> [EXERCISE REQUIREMENTS]
In the thread on pointwise convergence below, answer these:
1. What value does the asker say the expression converges to?
2. With respect to which variable are the top and bottom of the fraction differentiated?
3. Which username is tagged in the last post?

== PAGE EXTRACT

Question

Pointwise convergence

Answer 1

Can someone help my find the limit of this:
\[\sqrt{n^2+nx}-n\]

Answer 2

Interesting :D
\[\Large = \sqrt{n^2\left(1+\frac{x}n\right)}-n\]

Answer 3

\[\Large n\sqrt{1+\frac{x}n}-n\]

Answer 4

\[\Large = n\left(\sqrt{1+\frac{x}n}-1\right)\]

Answer 5

Better? :D

Answer 6

Hmm...

Answer 7

I know it convergence against x/2. But cant find a way to see it.

Answer 8

Is it? I don't really know, hang on.. :D

Answer 9

\[\Large \frac{\sqrt{1+\frac{x}n}-1}{\frac1n}\]

Answer 10

differentiating both the numerator and the denominator with respect to n...
\[\Large \frac{\frac1{2\sqrt{1+\frac{x}n}}\cdot\frac{-x}{n^2}}{-\frac1{n^2}}\]

Answer 11

If you simplify this...
\[\Large = \frac{x}{2\sqrt{1+\frac{x}n}}\]
And now take the limit as n goes to infinity XD

Answer 12

Thank you

Answer 13

@terenzreignz
Have do you come from this
\[\sqrt{n^2+nx}-n\]
to this
\[\Large \frac{\sqrt{1+\frac{x}n}-1}{\frac1n}\]

====
== SOURCE DATA

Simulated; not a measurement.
{"step": "CHCHCHCC* → CHCHCH* + C2*", "face": "θ-CuAl₂(001)", "about": "Part of a network of reactions for the thermal atomic layer deposition of CuAl2 on itself. The slab was cut from the crystal at rev-vdW-DF2's lattice (a = 6.044, c = 4.870 Å), and is 7.1 Å thick, with its lowest 55% of atoms held and Al outermost. In rev-vdW-DF2 it had the lowest surface energy of 29 endings of 9 low-index faces that aren't polar, each in its smallest cell, at chemical potentials midway between those of the film's equilibria with its two neighbouring solids. In rev-vdW-DF2's tests of this slab with Cl, CO and an adatom, a finer k-mesh than the energies' moved an energy of adsorption by up to 0.07 eV (5.8%), a wider cell (where the site was the same) by 0.02 eV (1.8%), and more held layers by 0.10 eV (8.0%), where the percentages are of those energies' mean size. The film is taken to be this form of the crystal, though it may grow in another, or be amorphous.", "method": "Plane-wave PAW DFT in our DFT code. rev-vdW-DF2 made the structures and vibrations, from starts that learned potentials proposed, and r²SCAN+rVV10, optB88-vdW and RPBE are single points on those structures. optB88-vdW is close kin to rev-vdW-DF2, so their agreement shows little, and RPBE has no dispersion, so it binds large fragments too weakly. A star marks what is adsorbed. Each fragment is alone in its cell on a clean face, where a film that grows is crowded and rough. Energies are electronic, with no zero-point energy unless they say so. The slab is Al64Cu24, with its lowest 48 atoms held, in a cell of 1.46 nm² by 25 Å, with a dipole correction. Its k-mesh is 3×3 for structures and 3×3 for energies, which are extrapolated from a Gaussian smearing of 0.2 eV. Each energy had a search for lower electronic states. rev-vdW-DF2's also tested for a magnet, and the other methods have spin only where it found one. Reactants and products are each at their lowest found, and apart, from runs that aren't among those timed here. Atoms count as bonded within 1.22 times the sum of their covalent radii plus 0.1 Å, and hollows of different stacking aren't told apart.", "search": "The learned potential PET-MAD began 18 scans and 40 guesses with the bonds half made, and refined the lowest, which it also tried at 24 other places. Another learned potential climbed from 32 copies of the lowest tops. DFT tried 2 of the lowest paths, and a lower one may exist. Moves between sites and conformers are taken to be faster than the step. One calculator jumped between all these structures, which is the likely cause of any warning on its trajectory's energy.", "known_errors": ["Against 15 barriers of small molecules on Ru, Rh, Ir and NiAl, derived from measurements (three are those of functionals that match molecular beams, one of them RPBE), the mean absolute error was 0.41 eV (46% of the mean size) in rev-vdW-DF2, 0.50 (55%) in r²SCAN+rVV10, 0.35 (39%) in optB88-vdW and 0.16 (18%) in RPBE. On average rev-vdW-DF2 put the 7 from the gas 0.56 eV (77%) too low, the 5 splittings on the surface 0.29 eV (31%) too low and the 3 recombinations 0.28 eV (22%) too high. In rev-vdW-DF2, 29 differences between them of over 0.2 eV (0.87 on average) were 58% off, and 86% had the right sign. So rev-vdW-DF2 missed our pass mark (0.2 eV and 25%, with differences under 50% off and 85% right in sign). RPBE met it. Trends between faces are barely tested. No measured case had a halogen, a precursor or a large ligand, or was on Mo or a silicide.", "A random 162 steps were searched again on PET-MAD alone, about three times as hard and from another seed. In rev-vdW-DF2 its top was over 0.1 eV lower (about 14% of a typical barrier) in 24, and that much higher in 11. Only 10 of the lower ones were converged saddles that lead to the products, and those were at most 0.5 eV lower.", "As a test of the program alone, VASP made r²SCAN+rVV10 single points on the same structures for 83 steps of smaller fragments without spin. Its barriers differed from our DFT code's by a mean 0.003 eV (0.5% of their mean size), and by at most 0.01."], "outcome": "The top is a saddle that was converged on DFT's forces, with a negative curvature along its mode. DFT relaxations from its two sides gave the structures before and after it.", "top_above_the_reactants_eV": {"rev-vdW-DF2": 0.98, "r²SCAN+rVV10": 1.0, "optB88-vdW": 0.89, "RPBE": 0.94, "range": "0.11 eV, 12% of their mean size (0.11 eV without RPBE)"}, "reaction_energy_eV": {"rev-vdW-DF2": 0.32, "r²SCAN+rVV10": 0.49, "optB88-vdW": 0.16, "RPBE": 0.16, "range": "0.33 eV, 117% of their mean size (0.33 eV without RPBE)", "signs": "agree"}, "rates": {"about": "By transition-state theory, at kT/h over the highest in free energy of the top and the two sides, with no tunnelling, diffusion or count of equivalent paths. Where two fragments meet, a constant is per site, and is to be multiplied by both coverages. The adsorbate's atoms vibrate harmonically on a rigid slab, with imaginary modes and those under 50 cm⁻¹ raised to that, which understates the entropy of what is loosely bound.", "°C": [200, 300, 400], "forward": {"rev-vdW-DF2_zero_point_change_to_the_top_eV": -0.07, "rev-vdW-DF2_prefactor_over_the_top_at_300_°C_per_s": "1.3e+13", "log10_rate_constant_per_s": {"rev-vdW-DF2": [3.3, 5.1, 6.4], "r²SCAN+rVV10": [3.1, 4.9, 6.2], "optB88-vdW": [4.3, 5.9, 7.0], "RPBE": [3.8, 5.5, 6.7], "range": [1.2, 1.0, 0.8], "range_without_RPBE": [1.2, 1.0, 0.8]}}, "backward": {"rev-vdW-DF2_zero_point_change_to_the_top_eV": 0.0, "rev-vdW-DF2_prefactor_over_the_top_at_300_°C_per_s": "4.8e+12", "log10_rate_constant_per_s": {"rev-vdW-DF2": [5.7, 6.9, 7.8], "r²SCAN+rVV10": [7.3, 8.2, 8.9], "optB88-vdW": [4.9, 6.3, 7.3], "RPBE": [4.3, 5.8, 6.9], "range": [3.0, 2.4, 2.0], "range_without_RPBE": [2.4, 1.9, 1.6]}}}, "in_rev-vdW-DF2": {"apart": {"CHCHCHCC*": "C to 2 Al and 1 Cu; C to 1 Al and 1 Cu; C to 1 Al; C to 2 Al", "CHCHCH*": "C to 2 Al (×2)", "C2*": "C to 2 Al and 1 Cu (×2)"}, "along_the_path": {"before": {"eV_against_the_top_on_the_structures_mesh": -0.95, "parting_C2–C3_Å": 1.49, "bonded": "C to 2 Al and 1 Cu (×2); C to 1 Al; C to 2 Al"}, "top": {"eV_against_the_top_on_the_structures_mesh": 0.0, "parting_C2–C3_Å": 2.44, "bonded": "C to 2 Al and 1 Cu (×2); C to 1 Al; C to 2 Al"}, "after": {"eV_against_the_top_on_the_structures_mesh": -0.15, "parting_C2–C3_Å": 3.15, "bonded": "C to 2 Al and 1 Cu (×2); C to 1 Al; C to 2 Al"}}, "at_the_top": {"bonds_to_the_slab_Å": {"C1–Al(s)": [2.0, 2.02], "C1–Cu(s)": [2.11], "C2–Al(s)": [2.0, 2.46], "C2–Cu(s)": [2.12], "C3–Al(s)": [1.96], "C7–Al(s)": [2.02, 2.04]}, "own_bonds_Å": {"C1–C2": 1.33, "C3–H4": 1.1, "C3–C5": 1.37, "C5–H6": 1.1, "C5–C7": 1.45, "C7–H8": 1.1}, "bader_charge_e": -4.02, "bader_charges_e": {"C1": -1.24, "C2": -0.89, "C3": -0.67, "H4": 0.01, "C5": -0.02, "H6": 0.01, "C7": -1.23, "H8": -0.0}, "work_function_eV": {"clean": 4.06, "with_it": 4.07}, "d_band_centre_of_the_bonded_atoms_when_clean_eV": -3.8, "largest_move_of_a_slab_atom_Å": 0.51, "wavenumbers_cm-1": "66i 194 222 279 341 378 398 428 448 464 528 637 717 786 932 996 1087 1204 1281 1399 1451 2920 2967 3022", "structure_Å": "C1 0.00 0.00 0.84; C2 -0.51 -1.22 0.98; C3 1.22 -2.53 2.11; H4 0.63 -2.99 2.91; C5 2.23 -1.67 2.48; H6 2.44 -1.54 3.55; C7 3.01 -0.87 1.57; H8 3.78 -0.26 2.08; Cu(s) -0.02 -0.94 -1.06; Al(s) -0.95 1.62 0.13; Al(s) 1.93 0.40 0.39; Al(s) -2.20 -2.03 0.27; Al(s) 0.89 -3.12 0.27; Al(s) 3.88 -1.82 0.02"}}, "run_times": ["a search for a fragment's poses with the learned potential PET-MAD (96 atoms): 515 s on 16 vCPUs (AMD EPYC).", "a search for a step's saddles with the learned potential PET-MAD (96 atoms): 869 s on 16 vCPUs (AMD EPYC).", "rev-vdW-DF2 search for a saddle and its ends in our DFT code, with the learned potential PET-MAD choosing the steps (96 atoms): 865 s on 16 vCPUs (AMD EPYC).", "rev-vdW-DF2 relaxation of a slab in our DFT code (88 atoms): 45 s on 16 vCPUs (AMD EPYC).", "rev-vdW-DF2 single point on a slab in our DFT code, with a search for lower electronic states, 3 runs (88 to 96 atoms): 29 to 243 s each on 16 vCPUs (AMD EPYC).", "r²SCAN+rVV10 single point on a slab in our DFT code, with a search for lower electronic states, 2 runs (88 to 96 atoms): 112 to 133 s each on 16 vCPUs (AMD EPYC).", "optB88-vdW single point on a slab in our DFT code, with a search for lower electronic states, 2 runs (88 to 96 atoms): 32 to 137 s each on 16 vCPUs (AMD EPYC, Intel Xeon).", "RPBE single point on a slab in our DFT code, with a search for lower electronic states, 2 runs (88 to 96 atoms): 34 to 108 s each on 16 vCPUs (AMD EPYC, Intel Xeon).", "searches for saddles and their ends with a learned potential, and not DFT (96 atoms): 24 s on one shared H100.", "rev-vdW-DF2 force constants of an adsorbate by finite differences in our DFT code, 2 runs (96 atoms): 1,025 to 1,727 s each on 16 vCPUs (Intel Xeon)."]}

EPYC, Intel Xeon).", "optB88-vdW single point of a molecule in the DFT code, with a search for lower electronic states, 2 runs (5 to 11 atoms): 18 to 38 s each on 8 vCPUs (AMD EPYC, Intel Xeon).", "HSE06-D3(BJ) single point of a molecule in the DFT code, with a search for lower electronic states, 2 runs (5 to 11 atoms): 9 to 20 s each on 8 vCPUs (AMD EPYC).", "ωB97M-V single point of a molecule in the DFT code, with a search for lower electronic states, 2 runs (5 to 11 atoms): 26 to 52 s each on 8 vCPUs (AMD EPYC).", "rev-vdW-DF2 single point, with a search for lower electronic states, 2 runs (150 to 179 atoms): 41 to 81 s each on 16 vCPUs (AMD EPYC).", "optB88-vdW single point, with a search for lower electronic states, 2 runs (150 to 179 atoms): 40 to 58 s each on 16 vCPUs (AMD EPYC).", "HSE06-D3(BJ) single point, with a search for lower electronic states (150 atoms): 17 s on one H200.", "ωB97M-V single point, with a search for lower electronic states (150 atoms): 26 s on one H200.", "rev-vdW-DF2 single points on 4 structures in the DFT code, with a search for lower electronic states, 2 runs (179 atoms): 305 to 410 s each on 16 vCPUs (AMD EPYC).", "optB88-vdW single points on 4 structures in the DFT code, with a search for lower electronic states, 2 runs (179 atoms): 779 to 890 s each on 16 vCPUs (Intel Xeon).", "HSE06-D3(BJ) single points on 4 structures in the DFT code, with a search for lower electronic states, 2 runs (179 atoms): 916 to 3,151 s each on 16 vCPUs (AMD EPYC, Intel Xeon).", "a run of the DFT code that needed more memory, 2 runs (168 to 179 atoms): 2,465 to 4,597 s each on 16 vCPUs (AMD EPYC, Intel Xeon).", "ωB97M-V single points on 4 structures in the DFT code, with a search for lower electronic states, 2 runs (179 atoms): 2,575 to 5,385 s each on 32 vCPUs (AMD EPYC, Intel Xeon).", "r²SCAN+rVV10 force constants by finite differences in the DFT code, 18 runs (29 to 179 atoms): 175 to 2,126 s each on 16 vCPUs (AMD EPYC, Intel Xeon).", "HSE06-D3(BJ) single point, with a search for lower electronic states (179 atoms): 912 s on 16 vCPUs (Intel Xeon).", "ωB97M-V single point, with a search for lower electronic states (179 atoms): 2,790 s on 16 vCPUs (Intel Xeon).", "r²SCAN+rVV10 force constants by finite differences in the DFT code (5 atoms): 108 s on 8 vCPUs (AMD EPYC)."]}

====

> [ANSWER TO THIS TASK]
1. x/2
2. n
3. terenzreignz